Participants in Hong Kong also used the occasion to discuss individual concerns about political tensions in the region
East Asia Taize camp provides chance to dialogue and pray

A Korean participant performs a song in Mandarin in the Taize East Asia gathering held Aug. 10-14. (ucanews.com photo)

Published: August 16, 2016 07:52 AM GMT
Updated: November 17, 2022 08:44 AM GMT

More than 200 East Asian Christians joined a five-day Taize program of common prayers for peace in Hong Kong, where they also got to discuss — on the side — their individual concerns about political tensions in the region.

Taize Brother Han Yol said that many of the young people who attended the program, "Pilgrimage of Trust and Reconciliation," on Cheung Chau Island, had already served as volunteers at the Taize Community in France.

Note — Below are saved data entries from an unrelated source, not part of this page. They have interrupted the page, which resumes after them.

crystal, space group, case, theory, remark, result, observed
hexagonal Li2NF, P-6m2, -, SevenNet-l3i5 (machine-learned potential), -, lowest optical phonon at the zone centre (negative if imaginary) -119.1 cm⁻¹, -
tetragonal Sr2ZrHfO6, P4mm, -, GGA-PBEsol, -, lowest optical phonon at the zone centre (negative if imaginary) 49.13 cm⁻¹, -
cubic Zn3Bi2, Pn-3m, -, SevenNet-0 (machine-learned potential), -, lowest optical phonon at the zone centre (negative if imaginary) -46.07 cm⁻¹, -
1T-niobium diselenide, -, -, GFN1-xTB (tight binding), -, lowest optical phonon at the zone centre (negative if imaginary) 102.7 cm⁻¹, -
trigonal InGaPAs, P3m1, "+1% biaxial strain parallel to (11-20), zero out-of-plane strain", GGA-PBEsol, -, lowest optical phonon at the zone centre (negative if imaginary) 53.46 cm⁻¹, -
monoclinic AuAsP2Se7, C2, -, SevenNet-l3i5+D3(BJ) (machine-learned potential), -, lowest optical phonon at the zone centre (negative if imaginary) 24.03 cm⁻¹, -
tetragonal YCd4SbO4, P4/mmm, -, GGA-PBE, -, lowest optical phonon at the zone centre (negative if imaginary) 39.18 cm⁻¹, -
hexagonal InAlO3, P63/mmc, "(10-10) biaxial strain, ε = +2%", PET-OMAD-S (machine-learned potential), -, lowest optical phonon at the zone centre (negative if imaginary) 87.16 cm⁻¹, -
CsCdBr3, P63/mmc, "+1% uniaxial strain along [0001], other dimensions held", GGA-PBEsol, -, lowest optical phonon at the zone centre (negative if imaginary) 18.37 cm⁻¹; mean electronic relative permittivity 3.539; long-wavelength refractive index (mean over directions) 1.881; birefringence (extraordinary less ordinary index) 0.048, "unstrained CsCdBr3 (P63/mmc): refractive index = 1.76 (at 1000 nm, quoted in a review table)"
rutile hafnium oxide, -, "(001) biaxial strain, ε = -1%", GGA-PBE, -, lowest optical phonon at the zone centre (negative if imaginary) 93.46 cm⁻¹; mean electronic relative permittivity 4.658, unstrained HfO2 (phase not stated): electronic permittivity = 4 (from refractive index squared)
rhombohedral Li2Sn2C3, R3m, -, SevenNet-l3i5 (machine-learned potential), -, lowest optical phonon at the zone centre (negative if imaginary) 77.63 cm⁻¹, -
tetragonal La2NiAlO6, P4/mmm, -, MACE-MPA-0 (machine-learned potential), -, lowest optical phonon at the zone centre (negative if imaginary) 68.23 cm⁻¹, -
β-copper aluminum oxide, -, -, rigid-ion Morse (force field), doubtful: it relaxed to a cell whose proportions differ from the given one's by over 8%, lowest optical phonon at the zone centre (negative if imaginary) 115.9 cm⁻¹, -
tetragonal Cs2Ge2Cl3Br3, P4mm, -, PET-OMat-S (machine-learned potential), -, lowest optical phonon at the zone centre (negative if imaginary) -158.6 cm⁻¹, -
ferroelectric lithium niobate, -, "uniaxial strain ∥ [11-20]: +2.4%, transverse dimensions constant", SevenNet-0 (machine-learned potential), -, lowest optical phonon at the zone centre (negative if imaginary) 131.2 cm⁻¹, -
orthorhombic HfVTi2O8, Cmmm, -, SevenNet-l3i5 (machine-learned potential), -, lowest optical phonon at the zone centre (negative if imaginary) -86.78 cm⁻¹, -
1T-SnSe2, P-3m1, -, PET-MAD-S 1.6+D3(BJ) (machine-learned potential), -, lowest optical phonon at the zone centre (negative if imaginary) 116.9 cm⁻¹, -
ZnSnSb2, I-42d, -, PET-MAD-S 1.6 (machine-learned potential), -, lowest optical phonon at the zone centre (negative if imaginary) 57.19 cm⁻¹, -
hexagonal close-packed magnesium, -, -, GGA-PBE, -, lowest optical phonon at the zone centre (negative if imaginary) 159.4 cm⁻¹, -
cubic PtIn2, Fm-3m, at p = 1 GPa, GGA-PBEsol, -, lowest optical phonon at the zone centre (negative if imaginary) 141.3 cm⁻¹, -
orthorhombic TaWN2, Pmm2, "(010) biaxial strain, ε = +1%", GGA-PBEsol, -, lowest optical phonon at the zone centre (negative if imaginary) 131.6 cm⁻¹, -
rock-salt TiN, Fm-3m, -2.4% uniaxial strain along [111], MEAM (force field), -, lowest optical phonon at the zone centre (negative if imaginary) 472.1 cm⁻¹, -
tetragonal HfGeN2, P4/nmm, -, MACE-MPA-0 (machine-learned potential), -, lowest optical phonon at the zone centre (negative if imaginary) -210.8 cm⁻¹, -
RuPdTi2Ge4, Pm, -, SevenNet-0 (machine-learned potential), -, lowest optical phonon at the zone centre (negative if imaginary) 78.68 cm⁻¹, -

Calculations on VCrAl3SiO12 in P-1, No. 2 with r2SCAN yield a modulus of elasticity in shear of 61 GPa and an elastic modulus of 155 GPa.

Simulation summary

According to PBEsol, the (10$\bar{1}$0) face of Hf$_{2}$Ni$_{9}$Sn (P$\bar{3}$m1, No. 164) (without spin polarization) has a surface energy per unit area of 2.32 J/m^2. According to r²SCAN, the (110) surface of Co3C (Pnma) has a surface energy per unit area of 2.16 J/m^2. According to r²SCAN, the (321) surface of Cr5Si3 (I4/mcm) has a surface energy per unit area of 1.99 J/m^2. At the r²SCAN level, the (2$\bar{1}$$\bar{1}$3) face of Ni$_{8}$Be$_{3}$AlSi$_{4}$ (R3, No. 146) (without spin polarization) shows a surface energy per unit area of 2.20 J/m^2.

In₂Al₂NAs₃ (Amm2, #38) | DFT-LDA | D(E) averaged from about 0.4 eV below to about 0.4 eV above EF 0.194 states/eV per atom
Pd₆Cu₂B (Fm3̄m, #225), Ag_Pd, sublattice concentration 1/24 | vdW-DF3-opt1 (remark: doubtful) | D(E) averaged from about 0.4 eV below to about 0.4 eV above EF 0.576 states/eV per atom
MoAl₁₂ (Im3̄, #204), Ti_Al, with 8.33% titanium | DFT (PBEsol) | D(E) averaged from about 0.4 eV below to about 0.4 eV above EF 0.508 states/eV per atom
Hf₃ZrC₂N₂ (R3m, #160) | GAM | D(E) averaged from about 0.4 eV below to about 0.4 eV above EF 0.233 states/eV per atom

A lot of them faced cultural challenges in a European setting, said Brother Han who said that an Asian setting for many of them was easier for them to navigate through.

"The 'chopstick culture' makes it easier for East Asian participants to communicate and familiarize themselves with each other," he added. "It's different for Asians joining similar gatherings in Europe."

Hong Kong is also a convenient location for participants from mainland China, Japan, Macau, South Korea and Taiwan, said Brother Han.

One of the Japanese participants, Inoue Yuriko said she has joined three European gatherings before.

Yuriko said that she felt like an outsider at the European gatherings but was more at home at her first East Asia gathering.

"There are not many Christians in Japan," said Yuriko. "The smaller scale East Asia gatherings don't make me feel like a minority. Unlike the European gatherings, where people eat individually, we eat together in the Asian style which gives us a chance to talk to someone we don't know."

 

Brother Hon Yol at the Taize East Asia gathering. (ucanews.com photo)

 

Politics on the side

But it will take more than a love of communal eating to solve the political tensions in the region between China and Japan regarding island ownership and also between China and Taiwan over the "one China" issue.

While Brother Han said that the Taize gathering is "not a place to discuss politics" and that everyone "prayed in an atmosphere of love and communion" some of the participants said that they discussed social and political issues privately during meal times.

"People also talked about social issues at the European gatherings but they were all European issues," Yuriko said. "In the East Asia gathering, the issues we talked about are closer to us and more connected to our life. That gives us the opportunity to reflect how to be a bearer of peace in East Asia."

A Catholic laywoman from mainland China who asked not to be named said that she discussed the China-Taiwan political situation with Taiwanese participants during meal times as she thought it was easier to talk in an all-Christian environment.

"In China, I dare not talk about politics as I don't know how [people] would react to my political views," she said.

 


Taize East Asia participants light up candles to prepare for the midday prayer. (ucanews.com photo)

 

Cultural performances

Besides the prayers, singing and silence that typify Taize gatherings, participants also carried out cultural performances that introduced their own countries or districts. There were also workshops on painting holy icons and making Japanese paper lanterns.

The last East Asia gathering was held in 2013 in Daejeon, South Korea.

The one just held, Aug. 10–14, was the first time Hong Kong hosted the gathering although there was a small unofficial one of 50 participants in 2015.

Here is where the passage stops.